Award will shrink command areas

Water tangle: Agro-climatic condition in seven districts in Cauvery basin likely to change
Last Updated 20 February 2013, 19:18 IST

The entire agro-climatic condition in the Cauvery basin area covering seven districts of Karnataka is likely to undergo a change if the contentious final award of the Cauvery River Water Disputes Tribunal (CRDT) is implemented in toto.

It is feared that the command areas under key irrigation projects of KRS, Kabini, Hemavathi and Harangi reservoirs would shrink drastically, forcing the farmers, especially those in tail-end areas, to go in for a change in crop pattern. For, the quantum of water allocated by the Tribunal to each of the major projects is far below the existing irrigation potential.

Due drops

Water allocation to key
irrigation projects:

- KRS: 38.98 tmc ft
- Kabini: 11.99 tmc ft
- Harangi: 8.6 tmc ft
- Hemavathi: 43.67 tmc ft
- MI projects: 63.83 tmc ft
- Anecut canals: 38 tmc ft
- Devaraj Urs canal: 5.92 tmc ft
- Yagachi: 3.35 tmc ft

The Centre, which notified the final award of the Tribunal, will soon set up Cauvery Management Board (CMB), which will take steps to implement the final ward.  The Tribunal has not only allocated the river water among the riparian states, but fixed the quantum of water to be utilised for specific purposes by each state in their share. The final award will come into effect 90 days after its notification.

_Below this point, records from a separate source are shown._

Formula & Symmetry & Case & Functional & Remark & Result \\
\hline
Fe2CoMn3 & P2/m & - & v2-sregTM & - & calculated band gap 0.0 eV \\
ScCr2Ge2 & I4/mmm & -0.5% biaxial strain in the (001) plane & SOGGA & - & density of states within about 0.2 eV of the Fermi level 0.511 states/eV per atom; largest spin moment on one atom 1.901 μB; energy relative to the unstrained cell 0.603 meV/atom; mean in-plane stress, positive in tension -0.940 GPa \\
NbPdSi & Pnma & -2.4% biaxial strain in the (010) plane & r2SCAN & - & energy relative to the unstrained cell 13.72 meV/atom; mean in-plane stress, positive in tension -6.385 GPa \\
LiHg2GaSe4 & I-4 & - & HSE06 & - & mean electron mass 0.14 m_e \\
monoclinic Zr$_{4}$Pt$_{4}$SnGeSi$_{2}$ & Pm, monoclinic & [001] axis strained uniaxially by +1.2% & HSE06 & - & volume 20 Å³/atom \\
hexagonal Y$_{2}$CN$_{2}$O$_{2}$ & P6$_{3}$/mmc, hexagonal & - & WC & - & energy of formation -2.3 eV/atom \\
In2AsP & P4/mmm & +2.25% shear strain between [001] and [110] & rVV10 & doubtful: the k-mesh, or the interpolation on it, may be too coarse & energy relative to the unstrained cell 0.728 meV/atom; shear stress 0.487 GPa \\
alpha-SrSiO3 & C2/c & -1.5% biaxial strain in the (010) plane & PBEsol & - & energy relative to the unstrained cell 3.264 meV/atom; mean in-plane stress, positive in tension -2.195 GPa \\
orthorhombic TaVAl$_{6}$ & Amm2, orthorhombic & - & BEEF-vdW & - & calculated band gap 0.0 eV \\
cubic Au$_{12}$Zn$_{3}$Cu & Im-3m, cubic & -2.4% biaxial strain parallel to (001) & PBEsol & - & volume 16 Å³/atom \\
tetragonal TlNa$_{2}$AgO$_{2}$ & I4/mmm, tetragonal & - & MS0 & - & volume 17 Å³/atom \\
trigonal HfSn$_{4}$Se$_{10}$ & P-3m1, trigonal & +1% biaxial strain parallel to (0001) & rev-vdW-DF2 & - & mean electron mass 0.38 m_e \\
orthorhombic Cs$_{2}$KRbMg$_{2}$Cd$_{2}$Sb$_{4}$ & Fmm2, orthorhombic & [100] axis strained uniaxially by -1.2% & PBEsol & - & energy relative to the unstrained cell 0.701 meV/atom; uniaxial stress, positive in tension -0.554 GPa \\
HfTi3SiC2 & Cmcm & - & WC & doubtful: it includes the strain energy of another functional's geometry & energy of formation -0.9 eV/atom \\
cubic TiPdNi$_{4}$ & F-43m, cubic & [001] axis strained uniaxially by +2.4% & LDA & - & density of states within about 0.2 eV of the Fermi level 1.093 states/eV per atom \\
tetragonal Au$_{4}$Cu$_{4}$Ge & I4/mmm, tetragonal & - & MACE-MPA-0 (machine-learned potential) & - & bulk modulus 118 GPa \\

“The agro-climatic condition in the river basin will turn upside down. The Tribunal award will not only change the crop pattern but the way river flows in the basin areas.
Moreover, there is fixed allocation of water under each of the irrigation projects.

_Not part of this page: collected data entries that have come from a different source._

At the HSE06 on r²SCAN geometries level, an O atom (bonded to 1 In and 2 Ga; to 2 Ga and 1 Zn without the defect; 2.66 Å from the defect) at interstitial H (charge +1; as a hydroxyl; nearest metals Ga at 2.4 Å, Zn at 2.4 Å, Zn at 2.6 Å, Zn at 2.9 Å and Zn at 3.2 Å) in amorphous InGaZnO4 (cooled at 270 K/ps) (remark: such values missed their lab check; a learned potential made the glass) shows a ¹⁷O quadrupolar coupling constant C_Q of 5.14 MHz. According to r²SCAN with semicore states, an O atom (bonded to 3 In and 1 Ga at 1.97 to 2.30 Å) in amorphous ternary oxide containing indium and gallium in a mole ratio of 3 to 1 (defect-free, quenched sample 2) (remark: such values missed their lab check; a learned potential made the glass) has a ¹⁷O quadrupolar coupling constant C_Q of 2.32 MHz.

Simulation summary

Crystal & Space group & Functional & Remark & Highest-frequency Γ mode without LO–TO splitting [cm^-1] \\
\hline
ZnCu$_{3}$O$_{4}$ & #107 & PBE+D3(BJ) & without LO-TO splitting & 570 \\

Simulation summary

Within r²SCAN, Li2Zn2S3 (space group P42/nmc) is found to have a magnetic moment of 0.00 μB/atom.

Ga7RuSi8O28 (space group P1) was studied in r²SCAN, where its magnetic moment equals 0.11 μB/atom.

Cl4F2K2Ru (C2/m, No. 12), substitutional Rb impurity at the K site, 1 out of 8; HSE06; calculated HOMO-LUMO gap 2.227 eV; net spin magnetic moment per cell 8 μB; largest on-site spin moment 1.344 μB
FePt4Pd4 (110) surface (#139), 5.8 Å thick film; HSE06; calculated bandgap 0.0 eV
HfZn2Ga2 (Cmcm); r²SCAN+rVV10+SOC; N(E) within ~0.2 eV of E_F 0.300 states/eV per atom
Cd2SeTe (110) surface (#122), 8.9 Å thick film; HSEsol; calculated bandgap 2.1 eV
Mg5Al9 (#166), neutral Mg on the Al site (MgAl) (site 2 of 3), in the magnesium-rich limit, using a cell of 56 atoms; PET-OMat-S (machine-learned potential); E_form 0.0 eV
Y2CdSe4 (I41/amd), Bi substituting for Se, 1 in 16; PBEsol (remark: doubtful); net spin magnetic moment per cell 0.137 μB; largest on-site spin moment 0.040 μB
ZrMnGa5 (#123), Al-on-Ga substitution (AlGa) (12-fold site), 1 out of 20; HSEsol; N(E) within ~0.4 eV of E_F 0.313 states/eV per atom; spin polarisation near the Fermi level -8.61 %; net spin magnetic moment per cell 10.45 μB; largest on-site spin moment 3.062 μB
Sr2LaTe3, (11-20) film, slab thickness ca. 9 Å, Miller indices {110} in the underlying cubic lattice, Pb substitution at the outermost Sr positions; r2SCAN; IP 3.8 eV
CoI2O6 (#4), S-on-O substitution (SO) (site 1 of 6), 1 out of 24; r2SCAN; unit-cell parameter a 5.582 Å; b-axis lattice constant 5.221 Å; c 9.463 Å; avg. dopant–NN distance (2 neighbors) 2.338 Å; per-atom volume change ΔV/V_0 4.121 %
Mn2Co (#141); PBEsol (remark: not the ground state; doubtful); N(E) within ~0.4 eV of E_F 1.208 states/eV per atom; spin polarisation near the Fermi level 14.36 %; Voigt–Reuss–Hill shear modulus 145.0 GPa; VRH Young's modulus 349.7 GPa; C11 318.4 GPa; C12 152.2 GPa
Ta3W5 (110) surface (#123), 9.0 Å thick film; r2SCAN; calculated bandgap 0.0 eV
Cu2SnCl6, sheet; r2SCAN; IP 6.0 eV
ZrTi3O8 (P-4m2); HSE06; calculated max. energy gap near E_F 3.596 eV; calculated HOMO-LUMO gap 3.596 eV
B2 CoGa (Pm-3m), Ni substituting for Ga, 1 in 16; HSE06; N(E) within ~0.4 eV of E_F 0.263 states/eV per atom
AgCrTe2 (11-20) surface (#166), 7.9 Å thick film; MGGAC; electron affinity 5.2 eV
MoOI2Cl2 (#1); PET-MAD-S 1.6 (machine-learned potential) (remark: doubtful: it includes the strain energy of another functional's geometry); energy of mixing ΔE_mix (reference states: MoOCl4 and MoOI4, both in space group I4) -6.806 meV atom⁻¹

DFT results

[r2SCAN] tetragonal Ca₁₃La₃O₁₄ (P4mm, No. 99): volume per atom = 15.6 Å^3/atom
[r²SCAN+rVV10] monoclinic KBi₂VO₆ (Cc, No. 9): volume per atom = 16.3 Å^3/atom
[r2SCAN] monoclinic U₃N₅ (C2/c, No. 15): volume per atom = 14.3 Å^3/atom
[r2SCAN] monoclinic niobium dinitride (NbN₂) (C2/m, No. 12): volume per atom = 10.1 Å^3/atom
[r²SCAN+rVV10] trigonal BiInNbTe₅ (P3, No. 143): volume per atom = 33.9 Å^3/atom
[r²SCAN+rVV10] triclinic IrWO₅ (P-1, No. 2): volume per atom = 11.3 Å^3/atom
[r2SCAN] monoclinic Ca₃O₂Br₂ (C2/m, No. 12): volume per atom = 22.2 Å^3/atom
[r²SCAN+rVV10] orthorhombic FeGeS₂ (Pnma, No. 62): volume per atom = 19.9 Å^3/atom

At the harmonic transition-state theory on rev-vdW-DF2 level, the reaction Mo(N(CH3)2)3(NH2)* → Mo(N(CH3)2)3* + NH2* on Mo/N-terminated β-Mo2N(001) (remark: this method missed its lab check on barriers) shows a decadic logarithm of the forward rate coefficient in s⁻¹ at 200 °C of 8.4, a decadic logarithm of the forward rate coefficient in s⁻¹ at 300 °C of 9.3, a decadic logarithm of the forward rate coefficient in s⁻¹ at 400 °C of 10.0 and a log10 k$_b$ (s⁻¹ per site, unit coverages) at 300 °C of 5.8.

Karnataka’s job will be confined to only storing and releasing water to Tamil Nadu throughout the year if the final award is implemented,” Irrigation expert Capt Raja Rao said.

Worst affected will be sugarcane and paddy crops. Mandya district will lose its distinction as the sugar bowl of Karnataka. For, sugarcane crop is allowed to be grown in only 40,000 acres in the KRS command area as per the Tribunal award, he added.

Paddy to reduce by 25 pc

The CRDT has fixed 1.15 lakh acres for paddy and 20,000 acres for semi-dry crops under the KRS irrigation project area, wherein only 38.98 tmc ft of water is allowed to be utilised in a year.

Going by the allocation, the existing KRS command area would shrink by about 25 per cent, official sources in the State Water Resources department said.

The Kabini command area would contract by nearly 50 per cent. Karnataka can utilise 11.99 tmc ft of water annually under the Kabini project and the Tribunal has fixed 1.30 lakh acres for agriculture operation, including 33,000 acres for paddy and 40,000 acres for semi-dry crops.

The Kabini command area actually covers about 2.5 lakh acres. Same will be the scene in Hemavati and Harangi project areas, which have been allocated 43.67 tmc ft and 8.6 tmc ft water respectively. The total crop areas fixed for Karnataka is 18 lakh acres.

Besides, the officials said the way water is allocated to each irrigation project is unscientific.

For instance, about 63.83 tmc ft and 38 tmc ft are allocated for minor irrigation (MI) projects and anecut canals. But the reality is that most of the MI projects have become redundant and hence, the allocated water remains unutilised.

Currently, there is no restriction on utilising water for specific projects. If the CMB insists on following project-wise allocation, the State will not be able to utilise its complete share of 270 tmc ft, officials explained.

No immediate impact on B’lore

According to irrigation experts, there will not be any immediate impact on drinking water needs of Bangalore city if the Cauvery River Water Disputes Tribunal (CRDT) award is implemented.

For, the Tribunal has allowed diversion of up to 20 per cent water meant for irrigation purpose for drinking water purpose.

It is over and above the allocation of 1.8 tmc ft for drinking water and 17.64 tmc ft extra allocation (which can be used for drinking purpose).

“Though two-third of Bangalore lies outside the Cauvery basin area, I do not think there will be any restriction on drinking water. The State has the right to utilise its share of water,” Irrigation expert Capt Raja Rao said.